Forest expansion and grassland contraction within a Eucalyptus savanna matrix between 1941 and 1994 at Litchfield National Park in the Australian monsoon tropics

Abstract

Abstract Analysis of digitized aerial photographs taken in 1941 and 1994, using image processing and geographical information system technology, enabled the quantification of change in the coverage of forest and grassland patches that occur within a Eucalyptus savanna matrix in a subcoastal region of the Australian monsoon tropics. The 3058 ha study area was orientated along a low escarpment that separated a sandstone plateau from lowlands that comprised 58% and 42% of the area, respectively. In the 53‐year period, humans modified less than 1% of the study area, primarily for road building, and primarily in savanna areas. More than 85% of the study area at both sample times was covered by savanna. However, over the same period, the forest coverage increased from 5.03% to 9.91% of the study area and coverage of grassland decreased from 6.70% to 2.47%. The aerial photography also showed that tree density in the savanna had increased, although this was not assessed quantitatively.

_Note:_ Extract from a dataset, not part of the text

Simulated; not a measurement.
{"formula": "La2IrAu3Al4", "space_group": "P-4m2", "property": "optical response and colour of a metal", "method": {"name": "r²SCAN", "program": "dft", "known_error": "In our tests on 21 metals, its reflectance near 633 nm missed the measured one by 4 percentage points in the median, but by 19 to 28 in copper, TiN and AuAl₂, and in an earlier test by 38 in VN."}, "notes": ["The spectrum is that of independent particles, without local fields or spin–orbit coupling. The free electrons' damping isn't calculated, but taken as 0.1 eV. The transitions between bands are smeared by 0.1 eV, and their lifetimes, which would smooth peaks and dips, are left out.", "A reflectance is a flat surface's at normal incidence, and the colour is that of its mirror reflection in daylight. They and ε are means over polarisations. The film is free-standing and has that mean ε, and the sunlight is AM1.5G. The sphere is far smaller than the wavelength, and a value for a range is a mean over photon energy. The dip is the lowest clear local minimum from 390 to 750 nm, and its place is only rough.", "r²SCAN puts the filled d bands of Au too high, so any transitions from them begin too low, in a true metal by some tenths of an eV. r²SCAN misplaces the f levels of La, so the transitions from or to them are unreliable.", "The lowest plasmon is taken as the first energy at which ε₁ rises through zero with an ε₂ under 2, or under 5 if that zero is sharp. The strongest peak of energy loss can lie far higher. Over 8 eV ε₁ often grazes zero, so the plasmon can be many eV wide, and another zero could have counted. Its energy hasn't been tested against measurement."], "values": {"unscreened_plasma_energy_of_free_electrons_eV": 4.08, "least_unscreened_plasma_energy_over_polarisations_eV": 2.3, "polarisation_of_plasmon_and_onset": "across c", "lowest_plasmon_eV": 13.06, "interband_onset_eV": null, "reflectance_percent": {"450 nm": 51, "550 nm": 50, "633 nm": 53, "650 nm": 55}, "permittivity_at_633_nm": {"ε1": -3.1, "ε2": 14}, "dip_in_reflectance": {"wavelength_nm": 580, "reflectance_percent": 48}, "interband_ε2": {"0.5 eV": 78, "0.75 eV": 50, "1 eV": 33, "1.25 eV": 25, "1.5 eV": 17, "2 eV": 13, "3 eV": 7.8, "5 eV": 8.1}, "plasmonic_quality_−ε1/ε2_at_633_nm": 0.23, "colour_CIELAB": {"L*": 76, "a*": 0, "b*": -1, "C*": 1}, "sunlight_absorbed_by_an_opaque_piece_percent": 39, "daylight_through_a_10_nm_film_percent": 30, "width_of_hyperbolic_range_eV": 0.0, "absorption_of_a_small_sphere_in_water_um2_per_um3": {"400 to 700 nm": 22, "700 to 1350 nm": 6.3}, "mean_interband_ε2_from_800_to_2500_nm": 37}, "structure": {"cell": {"a": 4.388, "c": 10.514}, "sites": [["La", "2g", 0, 0.5, 0.2469], ["Ir", "1a", 0, 0, 0], ["Au", "1b", 0.5, 0.5, 0], ["Au", "2g", 0, 0.5, 0.6341], ["Al", "1c", 0.5, 0.5, 0.5], ["Al", "1d", 0, 0, 0.5], ["Al", "2g", 0, 0.5, 0.8785]], "relaxed_in": "r²SCAN", "starting_structure": "a calculated one from the Alexandria database"}, "ground_state": {"method": "r²SCAN", "program": "dft", "energy_above_hull_meV_per_atom": 45, "magnetic_order": "none"}, "notes_on_the_results": {"notes": ["The free electrons' plasma energy is 4.08 eV (4.7 across c and 2.3 along c). The plasmon is given for light polarised across c, where the crystal conducts best. That polarisation's ε₁ first rises through zero at 2.08 eV, but with an ε₂ of 15 that is too damped to count as a plasmon. The lowest zero that is sharp, or has little loss, is the plasmon at 13.06 eV.", "Up to 8 eV, the mean ε₂ of the transitions between bands has a local peak of 10 at 4.4 eV. For light polarised across c, the ε₂ of the transitions between bands is already over 1 at 0.3 eV, the lowest energy that is looked at, so no onset is given. A clear window, in which it stays under 1 just above the plasmon, is looked for only where the plasmon lies under 5 eV.", "At 633 nm, depending on the polarisation, it reflects 52% across c and 57% along c, a contrast of 5 points.", "Between 0.5 and 5 eV, a small sphere of it in water absorbs with its most prominent peak at 3.12 eV, where its cross-section for each volume is 40 μm² per μm³ and ε is −1.8 + 7.0i for the polarisation that absorbs most. By 5 eV that cross-section has risen further, to 62. The sphere's plasmon needs ε₁ near −3.5 and a small ε₂.", "From 2.85 eV to 3.28 eV, ε₁ is negative for one polarisation and positive for another, and that is the widest of several such stretches. But to count as hyperbolic it has to be larger in size than ε₂ in both, and no such range is 0.05 eV wide. Within that stretch it comes nearest at 3.16 eV, where ε is −1.3 + 6.9i across c and 1.6 + 8.6i along c."]}, "run_times": {"this_property": ["r²SCAN single point with independent-particle optics (10 atoms, 294 k-points, 147-point k-mesh for the optics, 145 bands, k·p interpolation between the k-points): 88 s on 4 vCPUs (AMD EPYC)."]}}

There was an increase in the number of forest patches from 116 to 142. The number of grassland patches decreased (particularly those > 1 ha) from 87 to 59, although the size class distribution of forest and grassland patches was statistically similar for both sample times. A 50‐m GIS buffer was used to distinguish creek‐lines environments from surrounding catchments. Using this criterion, 14% of the study area was classified as plateau creek‐lines and 9% lowland creek‐lines. Although the expansion of forest and loss of grassland varied significantly amongst catchment and creek‐lines on the plateau and lowlands, the 1941 rank order of coverage of each vegetation type was maintained in these four landscape categories in 1994. In both years the greatest extent of forest and grassland occurred on the lowland catchments, despite their accounting for only one‐third of the study area. Transition matrices for vegetation change among the four landscape categories demonstrated that, unlike the other vegetation types, grasslands, particularly on the plateau, had a low probability of remaining unchanged during the study period. The cause(s) of the overall increase of woody biomass across the topographic and edaphic gradient remains unclear but may be related to a period of increased rainfall since the 1970s, as well as to the cessation of Aboriginal landscape burning at the beginning of the study period.